Are magnesium and calcium isotope signals correlated across plants? Within plants? Might potassium mediate nutrient transport through plants and thus play a role in calcium and magnesium isotope signals?

Questions, answers and more questions

“Academic research is ultimately driven by creativity and curiosity,” Higgins said. “What made Baran’s thesis exceptional is that she was able to ask questions and have access to scientific and technical tools to answer them. And then ask another set of questions and then try to answer those questions. … That iterative process of discovery is at the heart of what research is.”

Her results coalesced this spring. The data did reveal differences, such as higher calcium isotopes in tanoak and redwoods than in ferns, iris or sorrel.

But Baran's most promising contribution isn’t just her novel analysis of calcium and magnesium, but her larger conclusion that examining these two isotopes together draws out data clusters that better characterize variation in plants — and, when compared to isotopes in teeth, lead to more conclusive hypotheses about diets and ecologies.

Impact across species and eons

Scientists can apply this process to the teeth of any animal, extinct or extant, to unlock clues about where it lived and what it ate.

Baran's work also offers applications for the present, and the future. As we learn more about how these elements move through environments — from water to soil to plants and on — we can better understand nutrient deficiencies in agriculture and agroforestry, and thus better manage farming and soil practices. 

Ultimately, these findings have the potential to inform scientists’ understanding of the carbon cycle and other planetary feedback loops that keep our atmosphere habitable.

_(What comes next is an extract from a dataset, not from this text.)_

Volume: calculated and measured

Tl4Ta2Se11 (P-1): measured: 28.08 Å³/atom (diffraction) | calculated: r2SCAN+rVV10 28.15 Å³/atom
Remeika phase Nd3Rh4Sn13: measured: 22.64 Å³/atom (diffraction) | calculated: r2SCAN 23.17 Å³/atom
ZrS (P4/nmm): measured: 19.88 Å³/atom (diffraction) | calculated: PBEsol 17.29 Å³/atom; LDA 16.94 Å³/atom; r2SCAN 18 Å³/atom; PBE 17.99 Å³/atom; HSE06 17.68 Å³/atom
alpha-Al2O3: measured: 8.50 Å³/atom (diffraction) | calculated: PBEsol 8.564 Å³/atom; r2SCAN 8.5 Å³/atom; LDA 8.32 Å³/atom; HSE06 8.46 Å³/atom; PBE 8.76 Å³/atom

Her thesis measured very small differences in the weight of very small particles, mostly from one very tall tree, and connected the dots to creatures that went extinct millions of years ago. 

In a pensive appendix, she wrote: “Across space, across time, across species, we are all tied together by the movement of isotopes.”

Rio Baran in her Class of 2025 sweater

Baran's research in the redwoods gave her a new sense of interconnectedness. “Across space, across time, across species, we are all tied together by the movement of isotopes,” she wrote in a pensive appendix to her thesis.